Re: Copying into Unicode - Correcting Errors

Lists: pgsql-generalpgsql-jdbc
From: Hunter Hillegas <lists(at)lastonepicked(dot)com>
To: PostgreSQL <pgsql-general(at)postgresql(dot)org>
Subject: Copying into Unicode - Correcting Errors
Date: 2004-11-23 23:56:59
Message-ID: BDC90E4B.4D934%lists@lastonepicked.com
Views: Raw Message | Whole Thread | Download mbox | Resend email
Lists: pgsql-general pgsql-jdbc

I need to import a file into a Unicode database.

I am getting an error:

ERROR: Unicode characters greater than or equal to 0x10000 are not
supported
CONTEXT: COPY mailing_list_entry, line 30928, column first_last_name:
"Ver?nica"

The source file came from pg_dump... Is there a way I can easily find rows
like this in the database so I can remove them before I export->import?

It looks like the source database has a lot of garbage in it... I guess I'm
asking if there is an 'easy' way to identify the rows that have issues so I
can deal with them... The table has 400,000 rows so locating them by hand is
not desirable.

I am running on 8.0b5 on MacOS X.

Thanks,
Hunter


From: Peter Eisentraut <peter_e(at)gmx(dot)net>
To: Hunter Hillegas <lists(at)lastonepicked(dot)com>
Cc: PostgreSQL <pgsql-general(at)postgresql(dot)org>
Subject: Re: Copying into Unicode - Correcting Errors
Date: 2004-11-24 10:19:44
Message-ID: 200411241119.44894.peter_e@gmx.net
Views: Raw Message | Whole Thread | Download mbox | Resend email
Lists: pgsql-general pgsql-jdbc

Hunter Hillegas wrote:
> I need to import a file into a Unicode database.
>
> I am getting an error:
>
> ERROR: Unicode characters greater than or equal to 0x10000 are not
> supported
> CONTEXT: COPY mailing_list_entry, line 30928, column
> first_last_name: "Ver?nica"

If your file really does have Unicode characters greater than or equal
to 0x10000, then I don't have a good answer.

But more often, this error means that your file is not in Unicode in the
first place.
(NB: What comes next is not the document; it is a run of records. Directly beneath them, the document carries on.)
Simulation summary

Task: estimate the RPBE result for Nb in bcc Mo at the Σ = 3 symmetric tilt boundary, GB plane (111), rotation axis [1$\bar{1}$0] (1 solute atom per 0.69 nm²) (remark: only its sign in r2SCAN was checked against measurements).
Answer: change in ideal work of separation per segregant atom, Rice-Wang thermodynamic model, segregant at its most favourable site on either fracture surface (negative if embrittling) -0.02 eV

Q: What does DFT-PBEsol give for Ta at the coincidence interface of Cu(111) with Ta-terminated WC-type TaN(0001) (A = 0.66 nm² per solute, coincidence lattice of 4:3 surface meshes, azimuthal rotation 30°, TaN strained by -0.6% and -0.6%) (remark: the same calculation in r2SCAN missed its lab check; an idealized interface, with no sites tried inside the TaN; the conductor would break within itself first)?
A: The Rice-Wang strengthening energy per solute atom (positive = strengthening, negative = embrittling), solute remaining on the TaN surface is 1.31 eV.

Q: What does DFT (r2SCAN) give for C at the Rh/SiO$_{2}$ coincidence phase boundary, (111) plane of Rh against the O-terminated (0001) plane of α-quartz SiO$_{2}$ (A = 0.81 nm² per solute, coincidence lattice of 13:4 surface meshes, azimuthal rotation 13.9°, SiO$_{2}$ strained by -1.5% and -1.5%) (remark: this method missed its lab check; an idealized interface, with no sites tried inside the SiO2; the host has moments that may be an artifact; the fracture surfaces are metastable; the bare oxygen-rich face may have a lower form)?
A: The ΔW$_{sep}$ per solute atom (Rice-Wang), solute on the Rh fracture surface, negative for embrittlement is -0.57 eV and the change in ideal work of separation per area, solute remaining on the Rh surface is -0.11 J m-2.

Q: What does DFT-PBEsol give for Ti at the coincidence interface of Ru(0001) with N-terminated TiN(111) (one solute atom per 1.01 nm², matched at 16:13 surface cells, rotated by 13.9°, TiN strained by 0.3% and 0.3%) (remark: the same calculation in r2SCAN missed its lab check; an idealized interface, with no sites tried inside the TiN)?
A: The Rice-Wang strengthening energy per solute atom (positive = strengthening, negative = embrittling), solute remaining on the TiN surface is -1.12 eV.

Q: What does DFT-PBEsol give for Cu at the Rh(111)/TiN(111) coincidence interface with N-terminated TiN (A = 1.00 nm² per solute, coincidence lattice of 16:13 surface meshes, azimuthal rotation 13.9°, TiN strained by -0.4% and -0.4%) (remark: the same calculation in r2SCAN missed its lab check; an idealized interface, with no sites tried inside the TiN)?
A: The Rice-Wang strengthening energy per solute atom (positive = strengthening, negative = embrittling), solute remaining on the TiN surface is -0.17 eV.

Task: estimate the DFT (r2SCAN) result for Ag substituting for Al at the Σ5 (310)[001] symmetric tilt grain boundary in NiAl with the CsCl structure (1 solute atom per 0.78 nm²) (remark: not checked against measurements; the host has moments that may be an artifact).
Answer: change in ideal work of separation per segregant atom, Rice-Wang thermodynamic model, segregant at its most favourable site on either fracture surface (negative if embrittling) -0.47 eV, work of separation with solute minus that without, per area (solute at the most stable site of either fracture surface) -0.10 J m-2 and free-surface segregation energy ΔE$_{seg}$^FS in NiAl, relative to the solute on a substitutional bulk site, for the most stable site on either fracture surface (negative = segregation favored) -1.17 eV

Task: estimate the RPBE result for the Cu(111)/bcc Ta(110) CSL heterointerface containing Ti (solute coverage 1 atom per 0.78 nm², 14:10 coincidence cell, 10.2° rotation, Ta strained 3.1% and -2.7%) (remark: the same calculation in r2SCAN missed its lab check; an idealized interface, with no sites tried inside the Ta; the conductor would break within itself first).
Answer: ΔW$_{sep}$ per solute atom (Rice-Wang), solute on the Ta fracture surface, negative for embrittlement 0.87 eV

Task: estimate the DFT-PBEsol result for N segregant at the coincidence interface between Rh(111) and β-Si$_{3}$N$_{4}$(0001) (A = 1.56 nm² per solute, coincidence lattice of 25:3 surface meshes, azimuthal rotation 30°, Si$_{3}$N$_{4}$ strained by 2% and 2%) (remark: the same calculation in r2SCAN missed its lab check; an idealized interface, with no sites tried inside the Si3N4).
Answer: ΔW$_{sep}$ per solute atom (Rice-Wang), solute on the Rh fracture surface, negative for embrittlement -1.17 eV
First-principles data

| Compound | Symmetry | Case | Theory | Remark | Formation energy [eV] |
|---|---|---|---|---|---|
| MgZnO2 | P3m1 | neutral Mg-on-Zn antisite, 36-atom cell, from the pure elements | DFT-PBEsol | - | -2.40 |
| AlInN2 | No. 31 | neutral interstitial In (In_i), vs. pure elements, 32 atoms/cell | SevenNet-l3i5 (machine-learned potential) | - | 6.67 |
| Mg2GeSiN4 | Pc | neutral N vacancy (site 3 of 4), 32-atom cell, from the pure elements | DFT-PBE | - | 3.85 |
| Al6ZnSiN8 | No. 6 | neutral Al vacancy (VAl) (site 1 of 4), vs. pure elements, 32 atoms/cell | revPBE | doubtful: it includes the strain energy of another functional's geometry | 8.58 |
| Hf2CN | No. 166 | neutral interstitial N (N_i), vs. pure elements, 28 atoms/cell | DFT-PBEsol | - | 2.51 |
| Ti2Zr3HfN6 | No. 8 | neutral antisite Ti on the Zr sublattice (TiZr) (site 1 of 3), vs. pure elements, 36 atoms/cell | DFT-r2SCAN | doubtful: it includes the strain energy of another functional's geometry | -0.07 |
| BaPt2S3 | P41212 | neutral Pt vacancy, 24-atom cell, from the pure elements | DFT-PBE | - | 2.37 |
| CdBe3S2Te2 | No. 160 | neutral Te vacancy (VTe) (site 2 of 2), vs. pure elements, 32 atoms/cell | r²SCAN+D3(BJ) | doubtful: it includes the strain energy of another functional's geometry | 4.86 |
| Ta6C2N | No. 149 | neutral interstitial N (N_i), vs. pure elements, 27 atoms/cell | LAK | doubtful: it includes the strain energy of another functional's geometry | -0.29 |
| PtLi2Sb | No. 216 | neutral Sb vacancy (VSb), vs. pure elements, 32 atoms/cell | SevenNet-0 (machine-learned potential) | - | 0.97 |
| HfS2 | - | neutral Hf vacancy in a sheet, 36-atom cell, S-rich | DFT-PBE | - | 2.52 |
| AlB5N6 | No. 146 | neutral B vacancy (VB) (site 1 of 3), vs. pure elements, 48 atoms/cell | DFT-PBEsol | - | 7.90 |
| Bi3Te2Se | P3m1 | neutral Se-on-Bi antisite (site 6 of 6), 36-atom cell, from the pure elements | DFT (LDA) | doubtful: it includes the strain energy of another functional's geometry | -0.04 |
| alpha-lithium aluminate | No. 166 | neutral F at an interstitial site (F_i), vs. pure elements, 28 atoms/cell | SevenNet-l3i5 (machine-learned potential) | - | 1.80 |
| rock salt europium monoxide | - | neutral O vacancy (VO), oxygen-rich, 32 atoms/cell | MACE-MPA-0 (machine-learned potential) | - | 6.31 |
| hafnium nitride | No. 139 | neutral N vacancy (VN), +0.75% biaxial (001) strain, 32-atom supercell, N-rich conditions | DFT-PBE | doubtful | 2.91 |
| Ga2Al3P3As2 | Imm2 | neutral Ga-on-Al antisite (site 2 of 2), 30-atom cell, from the pure elements | DFT-PBE | - | 0.35 |
| GaInO3 | No. 161 | neutral Ga vacancy (VGa), vs. pure elements, 40 atoms/cell | SevenNet-0 (machine-learned potential) | - | 8.20 |
| wakefieldite (yttrium orthovanadate) | - | neutral Y vacancy (Vac_Y), vs. pure elements, 36 atoms/cell | DFT-r2SCAN | - | 17.04 |
| WNbSe2Te2 | No. 156 | neutral Se vacancy (VSe) (next to 3 Nb), vs. pure elements, 24 atoms/cell | rev-vdW-DF2 | - | 2.67 |
| hafnium oxide | No. 61 | neutral interstitial O (O_i), oxygen-rich, 24 atoms/cell | DFT-PBE | - | 1.38 |
| Cd2I3Cl | No. 166 | neutral Cd vacancy (VCd) (next to 2 Cl and 4 I), vs. pure elements, 24 atoms/cell | MACE-MPA-0+D3(BJ) (machine-learned potential) | - | 3.02 |
| NiSi3P4 | No. 121 | neutral interstitial P (P_i), vs. pure elements, 32 atoms/cell | DFT (LDA) | doubtful: it includes the strain energy of another functional's geometry | 2.57 |
| SnGe2Si3N8 | No. 6 | neutral antisite Si on the Ge sublattice (SiGe) (site 1 of 2), vs. pure elements, 42 atoms/cell | SevenNet-0 (machine-learned potential) | - | -2.42 |
| CuAu-I ordered GaInAs2 | No. 115 | neutral interstitial Ga (Ga_i), vs. pure elements, 32 atoms/cell | DFT-PBEsol | - | 2.10 |
| graphite (C) | P63/mmc | neutral C vacancy (site 2 of 2), 36-atom cell, from the pure elements | DFT (LDA) | doubtful: it includes the strain energy of another functional's geometry | 8.23 |
| Hg3CdTe4 | No. 25 | neutral antisite Cd on the Hg sublattice (CdHg) (site 1 of 4), vs. pure elements, 32 atoms/cell | DFT (LDA) | doubtful: it includes the strain energy of another functional's geometry | -0.44 |
| tetragonal zirconia | - | neutral O vacancy (VO), zirconium-rich, 24 atoms/cell | MACE-MPA-0 (machine-learned potential) | - | 0.51 |
| WP | P-6m2 | neutral P vacancy, 36-atom cell, W-rich | optB88-vdW | doubtful: it includes the strain energy of another functional's geometry | 1.64 |
| NaCl-type barium telluride | - | neutral Te vacancy (VTe), tellurium-rich, 32 atoms/cell | DFT (LDA) | - | 3.84 |
| ZnLi6Cl8 | No. 225 | neutral Cl vacancy (VCl) (6-fold site), vs. pure elements, 30 atoms/cell | MACE-MPA-0+D3(BJ) (machine-learned potential) | - | 3.57 |
| TaSiC2 | No. 156 | neutral H at an interstitial site (H_i), vs. pure elements, 32 atoms/cell | MACE-MPA-0 (machine-learned potential) | - | 0.29 |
Simulation summary

According to DFT (PBEsol), In2GaAlN4 (P3m1) (P3m1 order with 30% unlike pairs) has a volume of 13.2 Å³ per atom.
According to PET-OMat-S+D3(BJ) (machine-learned potential), Sn₄S₇Se (P3m1) (uniaxial [0001] strain of +4.5%, laterally clamped) has an energy relative to the unstrained cell of 3.568 meV/atom and a uniaxial stress, positive in tension of 1.129 GPa.
At the r²SCAN+rVV10 level, Pd4Sn2Si3 (Amm2) shows a computed band gap of 0.00 eV.
At the BLYP level, Nb₂MoVO₈ (Pm) (uniaxial [100] strain of +2%, laterally clamped) shows a net moment of 0.15 μB per atom.
According to PET-OMat-S (machine-learned potential), Fe₆PdNi (P4/mmm) has a volume of 12.2 Å³ per atom.
According to r2SCAN meta-GGA, In3AlP4 (P-43m) has a volume of 24.3 Å³ per atom.
At the DFT (PBE) level, Lu₄CoGe₁₂ (Im3̄m) shows a volume of 19.1 Å³ per atom.
According to DFT (PBEsol), Zr2TaNb2N5 (R3m) (-2.25% biaxial strain in the (0001) plane, other dimensions held) has a mean distance to the nearest neighbour of 2.174 Å, a shortest distance from Nb to its first shell of neighbours of 2.164 Å and a longest distance from Nb to its first shell of neighbours of 2.192 Å.
According to PBE+D3(BJ), HgCuBr₂ (P4̄m2) has a lowest optical phonon at the zone centre (negative if imaginary) of -74.19 cm⁻¹.
According to r2SCAN meta-GGA, BaCl₂ (Pnma) (lattice parameters set to BaBr₂ values) has a computed smallest direct gap of 5.762 eV.
At the DFT (PBE) level, PrMn₃NiC (P6/mmm) (remark: 4f levels left out) shows a computed gap between filled and empty bands at the mesh's k-points, which can be wider than the band gap (0 if under 0.1 eV) of 0.00 eV.
At the GW (G0W0 from PBE) level, Mg₂SSe (P4̄m2) (uniaxially strained by -1.6% along [001]) shows a computed smallest direct gap of 4.308 eV.
According to r2SCAN meta-GGA, CrVO₄ (Cmmm) (remark: doubtful: it includes the strain energy of another functional's geometry) has an energy of formation of -2.46 eV per atom.
According to SevenNet-l3i5 (machine-learned potential), NbIr₃ (Pm3̄m) has a bulk modulus of 311 GPa.
According to DFT (PBE), rocksalt BeS has an energy of formation of -0.50 eV per atom. When BeS (zincblende, F-43m) is measured, the formation enthalpy is -56 kcal/mol (298.15 K, solution calorimetry).
At the r2SCAN meta-GGA level, MnS (R-3m) shows a computed band gap of 1.70 eV.
At the DFT-LDA level, GeBi₂Sb₂Te₇ (P3̄m1) (remark: doubtful: the gap is so narrow that the bands may be inverted) shows a hole mass (harmonic mean over directions) of 0.043 m_e.
According to SevenNet-0 (machine-learned potential), face-centered cubic Co has a shear modulus (Hill average) of 56.42 GPa, a Young's modulus (Hill average) of 146.7 GPa, an elastic constant C11 of 168.6 GPa, an elastic constant C12 of 99.51 GPa, an elastic constant C44 of 78.39 GPa and a Poisson's ratio (Hill average) of 0.300. Experimentally, Co (Fm-3m) has a Young's modulus of 199.7 GPa (β (fcc), 298 K), a C11 of 225 GPa (298 K), a C12 of 160 GPa (298 K), a C44 of 92 GPa (298 K) and a Poisson's ratio of 0.337 (β (fcc), 298 K). Experimentally, Co (P63/mmc) has a shear modulus of 76.8 GPa (single crystal, Voigt-Reuss average of measured single-crystal constants).
According to DFT (PBEsol), PO₂ (Fm3̄m) has a density of states at the Fermi level of 0.357 states/eV per atom and a mean Fermi velocity of 5.167 10⁵ m/s.
At the rigid-ion Morse (force field) level, GeSi2O6 (C222) (+2% uniaxial strain along [001]) shows an energy relative to the unstrained cell of 1.654 meV/atom and a uniaxial stress, positive in tension of 1.837 GPa.
According to r2SCAN meta-GGA, Mg3Zn5O8 (Pm) (+2% uniaxial strain along [001], other dimensions held) has a mean distance to the nearest neighbour of 1.981 Å, a shortest distance from O to its first shell of neighbours of 1.967 Å and a longest distance from O to its first shell of neighbours of 2.004 Å.
According to MACE-MPA-0 (machine-learned potential), Al (Im-3m) has a volume of 16.8 Å³ per atom. As measured, Al (Fm-3m) has a volume of 16.41 Å³/atom (diffraction).
According to SCAN, InGa₃O₆ (Cm) (remark: doubtful: it includes the strain energy of another functional's geometry) has an energy of formation of -2.01 eV per atom.
At the WC level, spinel CdAl₂O₄ (Fd3̄m) shows a computed smallest direct gap of 2.724 eV.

If so, set the client encoding to the real encoding of
your file, e.g.

export PGCLIENTENCODING=LATIN1

--
Peter Eisentraut
http://developer.postgresql.org/~petere/


From: Hunter Hillegas <lists(at)lastonepicked(dot)com>
To: Peter Eisentraut <peter_e(at)gmx(dot)net>
Cc: PostgreSQL <pgsql-general(at)postgresql(dot)org>, Postgre JDBC List <pgsql-jdbc(at)postgresql(dot)org>
Subject: Re: Copying into Unicode - Correcting Errors
Date: 2004-11-24 16:25:39
Message-ID: BDC9F603.4DBB3%lists@lastonepicked.com
Views: Raw Message | Whole Thread | Download mbox | Resend email
Lists: pgsql-general pgsql-jdbc

Peter,

Thanks for the reply.

Perhaps I should go into some more detail about what is going on.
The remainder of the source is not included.